Repeat the data below in full and exactly.

Stored data
★ ★ ★

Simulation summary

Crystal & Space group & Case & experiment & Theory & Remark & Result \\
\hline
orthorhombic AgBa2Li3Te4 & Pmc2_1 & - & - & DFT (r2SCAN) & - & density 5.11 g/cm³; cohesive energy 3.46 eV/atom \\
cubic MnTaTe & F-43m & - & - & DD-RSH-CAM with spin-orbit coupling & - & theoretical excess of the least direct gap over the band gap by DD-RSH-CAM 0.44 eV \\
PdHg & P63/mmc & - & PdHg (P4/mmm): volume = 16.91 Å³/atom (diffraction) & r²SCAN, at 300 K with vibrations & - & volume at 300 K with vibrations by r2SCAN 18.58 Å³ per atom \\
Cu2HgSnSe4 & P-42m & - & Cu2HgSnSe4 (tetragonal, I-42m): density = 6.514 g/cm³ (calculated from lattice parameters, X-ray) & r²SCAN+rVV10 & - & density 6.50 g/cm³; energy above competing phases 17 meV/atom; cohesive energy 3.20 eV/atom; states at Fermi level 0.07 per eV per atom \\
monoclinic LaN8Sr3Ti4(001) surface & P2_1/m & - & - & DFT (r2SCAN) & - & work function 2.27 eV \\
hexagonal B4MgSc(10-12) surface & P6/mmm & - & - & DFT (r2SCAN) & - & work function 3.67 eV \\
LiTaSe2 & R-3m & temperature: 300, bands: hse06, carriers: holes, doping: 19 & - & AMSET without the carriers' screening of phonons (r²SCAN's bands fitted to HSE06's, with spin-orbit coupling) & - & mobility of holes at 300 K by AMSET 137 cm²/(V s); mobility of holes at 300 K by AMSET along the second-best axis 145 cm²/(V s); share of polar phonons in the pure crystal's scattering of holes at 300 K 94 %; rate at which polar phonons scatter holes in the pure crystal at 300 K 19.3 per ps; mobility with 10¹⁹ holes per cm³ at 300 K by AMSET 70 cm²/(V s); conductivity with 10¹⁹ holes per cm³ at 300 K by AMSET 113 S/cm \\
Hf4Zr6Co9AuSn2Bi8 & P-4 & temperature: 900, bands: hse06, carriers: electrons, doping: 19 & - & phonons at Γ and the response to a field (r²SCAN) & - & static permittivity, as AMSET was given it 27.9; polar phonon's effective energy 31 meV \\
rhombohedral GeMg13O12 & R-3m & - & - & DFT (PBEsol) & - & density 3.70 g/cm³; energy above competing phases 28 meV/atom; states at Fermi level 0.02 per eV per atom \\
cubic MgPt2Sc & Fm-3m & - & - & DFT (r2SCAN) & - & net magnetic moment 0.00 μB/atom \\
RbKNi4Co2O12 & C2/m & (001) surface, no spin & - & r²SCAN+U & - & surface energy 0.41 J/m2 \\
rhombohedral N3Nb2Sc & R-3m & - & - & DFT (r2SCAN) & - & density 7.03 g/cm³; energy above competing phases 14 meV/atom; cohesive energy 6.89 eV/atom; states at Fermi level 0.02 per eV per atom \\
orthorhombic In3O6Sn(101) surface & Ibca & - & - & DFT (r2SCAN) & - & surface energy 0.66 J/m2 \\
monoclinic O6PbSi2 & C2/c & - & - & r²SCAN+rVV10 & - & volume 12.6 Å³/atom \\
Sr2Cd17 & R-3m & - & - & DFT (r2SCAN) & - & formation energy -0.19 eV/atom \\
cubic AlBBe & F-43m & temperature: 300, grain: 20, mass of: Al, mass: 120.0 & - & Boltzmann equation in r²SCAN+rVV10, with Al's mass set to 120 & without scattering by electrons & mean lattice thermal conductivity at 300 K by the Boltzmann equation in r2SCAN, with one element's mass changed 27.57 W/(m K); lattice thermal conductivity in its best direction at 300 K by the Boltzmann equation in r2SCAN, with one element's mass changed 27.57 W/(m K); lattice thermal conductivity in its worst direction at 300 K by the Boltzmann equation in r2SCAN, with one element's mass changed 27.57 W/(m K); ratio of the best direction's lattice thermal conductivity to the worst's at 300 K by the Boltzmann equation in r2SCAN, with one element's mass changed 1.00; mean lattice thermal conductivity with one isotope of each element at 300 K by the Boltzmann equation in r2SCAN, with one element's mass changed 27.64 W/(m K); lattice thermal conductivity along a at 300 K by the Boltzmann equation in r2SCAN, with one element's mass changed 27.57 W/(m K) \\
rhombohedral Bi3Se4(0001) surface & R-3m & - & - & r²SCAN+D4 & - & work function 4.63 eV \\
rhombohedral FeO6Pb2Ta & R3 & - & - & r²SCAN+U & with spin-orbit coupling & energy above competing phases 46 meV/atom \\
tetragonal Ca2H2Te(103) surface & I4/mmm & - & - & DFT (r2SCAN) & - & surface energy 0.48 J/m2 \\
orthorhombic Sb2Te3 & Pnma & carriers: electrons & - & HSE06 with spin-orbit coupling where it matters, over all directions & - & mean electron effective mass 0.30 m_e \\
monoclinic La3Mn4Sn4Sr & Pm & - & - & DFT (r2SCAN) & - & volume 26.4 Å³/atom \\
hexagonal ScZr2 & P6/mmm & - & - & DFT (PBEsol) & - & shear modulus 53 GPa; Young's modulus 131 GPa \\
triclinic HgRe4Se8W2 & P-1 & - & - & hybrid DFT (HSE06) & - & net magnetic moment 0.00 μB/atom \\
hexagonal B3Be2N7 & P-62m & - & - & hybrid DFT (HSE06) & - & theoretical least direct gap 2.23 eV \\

★ ★ ★

● Result
Simulation summary

Crystal & Space group & Case & experiment & Theory & Remark & Result \\
\hline
orthorhombic AgBa2Li3Te4 & Pmc2_1 & - & - & DFT (r2SCAN) & - & density 5.11 g/cm³; cohesive energy 3.46 eV/atom \\
cubic MnTaTe & F-43m & - & - & DD-RSH-CAM with spin-orbit coupling & - & theoretical excess of the least direct gap over the band gap by DD-RSH-CAM 0.44 eV \\
PdHg & P63/mmc & - & PdHg (P4/mmm): volume = 16.91 Å³/atom (diffraction) & r²SCAN, at 300 K with vibrations & - & volume at 300 K with vibrations by r2SCAN 18.58 Å³ per atom \\
Cu2HgSnSe4 & P-42m & - & Cu2HgSnSe4 (tetragonal, I-42m): density = 6.514 g/cm³ (calculated from lattice parameters, X-ray) & r²SCAN+rVV10 & - & density 6.50 g/cm³; energy above competing phases 17 meV/atom; cohesive energy 3.20 eV/atom; states at Fermi level 0.07 per eV per atom \\
monoclinic LaN8Sr3Ti4(001) surface & P2_1/m & - & - & DFT (r2SCAN) & - & work function 2.27 eV \\
hexagonal B4MgSc(10-12) surface & P6/mmm & - & - & DFT (r2SCAN) & - & work function 3.67 eV \\
LiTaSe2 & R-3m & temperature: 300, bands: hse06, carriers: holes, doping: 19 & - & AMSET without the carriers' screening of phonons (r²SCAN's bands fitted to HSE06's, with spin-orbit coupling) & - & mobility of holes at 300 K by AMSET 137 cm²/(V s); mobility of holes at 300 K by AMSET along the second-best axis 145 cm²/(V s); share of polar phonons in the pure crystal's scattering of holes at 300 K 94 %; rate at which polar phonons scatter holes in the pure crystal at 300 K 19.3 per ps; mobility with 10¹⁹ holes per cm³ at 300 K by AMSET 70 cm²/(V s); conductivity with 10¹⁹ holes per cm³ at 300 K by AMSET 113 S/cm \\
Hf4Zr6Co9AuSn2Bi8 & P-4 & temperature: 900, bands: hse06, carriers: electrons, doping: 19 & - & phonons at Γ and the response to a field (r²SCAN) & - & static permittivity, as AMSET was given it 27.9; polar phonon's effective energy 31 meV \\
rhombohedral GeMg13O12 & R-3m & - & - & DFT (PBEsol) & - & density 3.70 g/cm³; energy above competing phases 28 meV/atom; states at Fermi level 0.02 per eV per atom \\
cubic MgPt2Sc & Fm-3m & - & - & DFT (r2SCAN) & - & net magnetic moment 0.00 μB/atom \\
RbKNi4Co2O12 & C2/m & (001) surface, no spin & - & r²SCAN+U & - & surface energy 0.41 J/m2 \\
rhombohedral N3Nb2Sc & R-3m & - & - & DFT (r2SCAN) & - & density 7.03 g/cm³; energy above competing phases 14 meV/atom; cohesive energy 6.89 eV/atom; states at Fermi level 0.02 per eV per atom \\
orthorhombic In3O6Sn(101) surface & Ibca & - & - & DFT (r2SCAN) & - & surface energy 0.66 J/m2 \\
monoclinic O6PbSi2 & C2/c & - & - & r²SCAN+rVV10 & - & volume 12.6 Å³/atom \\
Sr2Cd17 & R-3m & - & - & DFT (r2SCAN) & - & formation energy -0.19 eV/atom \\
cubic AlBBe & F-43m & temperature: 300, grain: 20, mass of: Al, mass: 120.0 & - & Boltzmann equation in r²SCAN+rVV10, with Al's mass set to 120 & without scattering by electrons & mean lattice thermal conductivity at 300 K by the Boltzmann equation in r2SCAN, with one element's mass changed 27.57 W/(m K); lattice thermal conductivity in its best direction at 300 K by the Boltzmann equation in r2SCAN, with one element's mass changed 27.57 W/(m K); lattice thermal conductivity in its worst direction at 300 K by the Boltzmann equation in r2SCAN, with one element's mass changed 27.57 W/(m K); ratio of the best direction's lattice thermal conductivity to the worst's at 300 K by the Boltzmann equation in r2SCAN, with one element's mass changed 1.00; mean lattice thermal conductivity with one isotope of each element at 300 K by the Boltzmann equation in r2SCAN, with one element's mass changed 27.64 W/(m K); lattice thermal conductivity along a at 300 K by the Boltzmann equation in r2SCAN, with one element's mass changed 27.57 W/(m K) \\
rhombohedral Bi3Se4(0001) surface & R-3m & - & - & r²SCAN+D4 & - & work function 4.63 eV \\
rhombohedral FeO6Pb2Ta & R3 & - & - & r²SCAN+U & with spin-orbit coupling & energy above competing phases 46 meV/atom \\
tetragonal Ca2H2Te(103) surface & I4/mmm & - & - & DFT (r2SCAN) & - & surface energy 0.48 J/m2 \\
orthorhombic Sb2Te3 & Pnma & carriers: electrons & - & HSE06 with spin-orbit coupling where it matters, over all directions & - & mean electron effective mass 0.30 m_e \\
monoclinic La3Mn4Sn4Sr & Pm & - & - & DFT (r2SCAN) & - & volume 26.4 Å³/atom \\
hexagonal ScZr2 & P6/mmm & - & - & DFT (PBEsol) & - & shear modulus 53 GPa; Young's modulus 131 GPa \\
triclinic HgRe4Se8W2 & P-1 & - & - & hybrid DFT (HSE06) & - & net magnetic moment 0.00 μB/atom \\
hexagonal B3Be2N7 & P-62m & - & - & hybrid DFT (HSE06) & - & theoretical least direct gap 2.23 eV \\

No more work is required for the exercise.